Semantic web

Written by David Tebbutt in February 2005

Looking forward to early retirement? If the techno whiz kids in and around the semantic web have their way, you won't have long to wait. I mean, what is the point in specialising in metadata and taxonomies and all that good stuff when the perishing computers and, to a lesser extent, their users are going to be doing all the hard work for you in future.

It was bound to happen. There aren't enough human beings in the world to keep tabs (or should I say tags?) on the information explosion on the visible web and the dark web, which is reputedly five hundred times bigger.

We're seeing greater sophistication of brute force search engines and clustering systems from one direction and increasingly clever automatic classification and coding systems from another.

The whole lot will converge, in theory at least, in the semantic web. This version of the web can be read and understood by machines. We're already seeing glimmerings of it with RSS feeds which enable an aggregator or, indeed, any other program to figure out what's in a web document. In future, the descriptive elements will be much richer, embracing ontologies so that meanings and relationships can be understood electronically.

In order to work properly, these information retrieval, blending and delivery systems will need to know about the user, so that the material served up is likely to be the most relevant for their needs. The dream is for the systems to arbitrate between different sources of information and draw conclusions on the user's behalf. "I know you asked for this and that, but I figured out that you'd probably be interested in this as well. And, by the way, I threw some other stuff out because it lacked credibility." A sort of Amazon book recommendation on steroids.

This all sounds somewhat idealistic. How much personal information will people willingly provide to the system? How much automatic profiling will they stand for? What if the focus of their work changes? What if the system cannot resolve conflicts in the metadata or ontologies? Where does this leave the concept of quality information? None of these issues is easily addressed but the researchers are optimistic. Aren't they always? "If we could just have a little bit more funding, we should be able to crack this."

One group in particular, called SEKT (Semantically-Enabled Knowledge Technologies), is very optimistic. It's getting two thirds of its funding (€7.5M ) from you and me via the EU's 6th Framework Programme. Its approach is to try and make the computers work more like humans. If it can crack that problem, then you'd better start checking your pension fund.

The SEKT project is due to complete at the end of 2006. It has set out to blend three disciplines: Human Language Technology, Metadata Technology and Knowledge Discovery and Ontology. The end result should be computer systems which understand what they're reading and build ontologies and metadata on the fly. The aim is for these systems to be embeddable into everyday software both for the encoding and retrieval of information.
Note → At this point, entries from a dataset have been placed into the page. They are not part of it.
Calculated properties

the reaction SiH2I2* → SiH2I* + I* on Mo(321) by RPBE//rev-vdW-DF2 (remark: it probably has a faster way to split; no saddle, as the path falls straight to the products; a reactant or product has no intact minimum; further bonds break past the saddle) => apparent barrier along the proposed path, referenced to the gas-phase reactant -2.81 eV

Calculated properties

Mn2FeGa3 (space group C2/m) by r2SCAN meta-GGA -> max. atomic moment 3.42 μ_B, magnetization 0.00 T, unsigned degree of spin polarisation at EF 0.00 %, energy change from FM to the most stable non-FM ordering -57 meV per magnetic atom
{"formula": "Bi1 Sb1 Sc2", "sg": "P6_3/mmc, no. 194", "case": "at 2 GPa", "xc": "r2SCAN", "lowest optical phonon at the zone centre (negative if imaginary) [cm⁻¹]": 60.33}
{"formula": "H1 Li1 Se1", "sg": "Cc, no. 9", "case": "-0.8% uniaxial strain along [001]", "xc": "PET-OMat-S (machine-learned potential)", "lowest optical phonon at the zone centre (negative if imaginary) [cm⁻¹]": 76.76}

Computed values

## LaZnSi(110) surface (I4_1md, no. 109), 7.5 Å slab
PBEsol results
E_surf: 1.25 J/m²

## CaRh2 (Fd-3m, no. 227), point defect Cd_Ca, 1 out of 8
r2SCAN results
lattice parameter along the a axis: 7.489 angstrom
⟨d_NN⟩ (dopant site, 16-fold coordination): 3.080 angstrom
relative change in volume per atom: -0.898 %

## Mg2HfGeO6 (R3, no. 146)
WC results
remark: doubtful
hole conductivity effective mass (directional harmonic mean): 1.633 mₑ

## KTlO2(11-20) surface (R-3m, no. 166), 5.2 Å slab
LAK results
remark: doubtful: it includes the strain energy of another functional's geometry
E_surf: 0.66 J/m²

## YScTaNbO8 (P2)
PBE0 results
remark: doubtful: the k-points may have missed a band edge, or a crossing of bands
calculated band gap E_g: 6.00 eV

## MgRh4Zn2Ge (P4/mmm), neutral Zn-on-Rh antisite, 32-atom cell
r2SCAN results
average outward relaxation of the first-neighbor shell around the defect: 0.005 angstrom
largest host-atom relaxation distance: 0.117 angstrom

## LiSr3IrO6 (R-3c, no. 167), point defect Pd_Ir, 1 out of 4
r2SCAN results
lattice parameter along the a axis: 9.626 angstrom
cell parameter along the c axis: 11.14 angstrom
⟨d_NN⟩ (dopant site, 6-fold coordination): 2.020 angstrom
relative change in volume per atom: 0.132 %

## GdBiO3 (Cm, no. 8), neutral point defect V_O (site 2 of 4), 30-atom supercell
r2SCAN results
net spin magnetization integrated over the cell: 42 μ_B
maximum atom-resolved spin moment: 6.908 μ_B

## GaAl4P2As3 (I-4m2), (100) surface, 4.0 Å film
r2SCAN+rVV10 results
remark: doubtful: it includes the strain energy of another functional's geometry
E_surf: 0.82 J/m²

## Ta5Nb2MoC8 (C2/m, no. 12), point defect Bi_Ta (site 1 of 4), 1 out of 10
LDA results
remark: doubtful: it includes the strain energy of another functional's geometry
substitutional energy: 7.83 eV

## In2Al5As6Sb (Cm, no. 8), neutral point defect V_Al (site 2 of 5), 42-atom supercell, referenced to the pure elements
vdW-DF-cx results
remark: doubtful: it includes the strain energy of another functional's geometry
energy of formation: 3.58 eV

## Zr5TaZn4 (P4/mmm, no. 123), neutral point defect V_Zr (site 1 of 3), 40-atom supercell
r2SCAN results
average outward relaxation of the first-neighbor shell around the defect: -0.136 angstrom
largest host-atom relaxation distance: 0.244 angstrom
Simulation summary

According to r²SCAN, Ca5GaMg4 (P4/mmm) has an interband ε2 (0.5 eV) of 46, an interband ε2 (0.75 eV) of 14, an interband ε2 (1 eV) of 7.9, an interband ε2 (1.25 eV) of 9.7, an interband ε2 (1.5 eV) of 13 and an interband ε2 (2 eV) of 9.0. At the r²SCAN level, Ga2LaPt2 (P4/nmm) shows an interband ε2 (3 eV) of 7.9 and an interband ε2 (5 eV) of 7.7. At the r²SCAN level, Ir2PtV (P4/mmm) shows an interband ε2 (0.5 eV) of 74, an interband ε2 (0.75 eV) of 34, an interband ε2 (1 eV) of 43, an interband ε2 (1.25 eV) of 40, an interband ε2 (1.5 eV) of 36 and an interband ε2 (2 eV) of 52. At the r²SCAN level, SmCoGe2 (Cmcm) shows an interband ε2 (3 eV) of 13 and an interband ε2 (5 eV) of 12. According to r²SCAN, Al2Fe3Ge (P6_3/mmc) has an interband ε2 (0.5 eV) of 41, an interband ε2 (0.75 eV) of 33, an interband ε2 (1 eV) of 30, an interband ε2 (1.25 eV) of 30, an interband ε2 (1.5 eV) of 24 and an interband ε2 (2 eV) of 21. According to r²SCAN, Ca4N8Nb3Zr (R-3m) has an interband ε2 (3 eV) of 7.9 and an interband ε2 (5 eV) of 4.1. According to r2SCAN+rVV10, AgScTe3 (P2_1/m) has an interband ε2 (0.5 eV) of 0.90, an interband ε2 (0.75 eV) of 4.0, an interband ε2 (1 eV) of 6.3, an interband ε2 (1.25 eV) of 5.9, an interband ε2 (1.5 eV) of 7.5 and an interband ε2 (2 eV) of 9.3. According to r²SCAN, CaPt2Al9 (I41/amd) has an interband ε2 (0.5 eV) of 96, an interband ε2 (0.75 eV) of 72, an interband ε2 (1 eV) of 61, an interband ε2 (1.25 eV) of 47, an interband ε2 (1.5 eV) of 39 and an interband ε2 (2 eV) of 30. According to r²SCAN, Sr3Al4Si2 (C2/m) has an interband ε2 (3 eV) of 14 and an interband ε2 (5 eV) of 5.4. According to r2SCAN+rVV10, Sb2SrZn2 (P-3m1) has an interband ε2 (3 eV) of 24 and an interband ε2 (5 eV) of 9.7. At the r²SCAN level, Fe3RhPd2 (Cmmm) shows an interband ε2 (3 eV) of 16 and an interband ε2 (5 eV) of 6.4. At the r²SCAN level, HfMg5Rh6 (Cmmm) shows an interband ε2 (3 eV) of 9.6 and an interband ε2 (5 eV) of 8.3.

The users themselves will be asked to resolve ontological conflicts.

Trust will be an important component of the systems, with digital certificates playing their part in guaranteeing the authenticity and integrity of the material being processed.

If successful, these systems will deliver the best combination of publicly available information in the correct context to meet the users' immediate needs. In doing so, they would appear to make many information professionals as relevant as the man with the red flag who walked in front of early motor cars.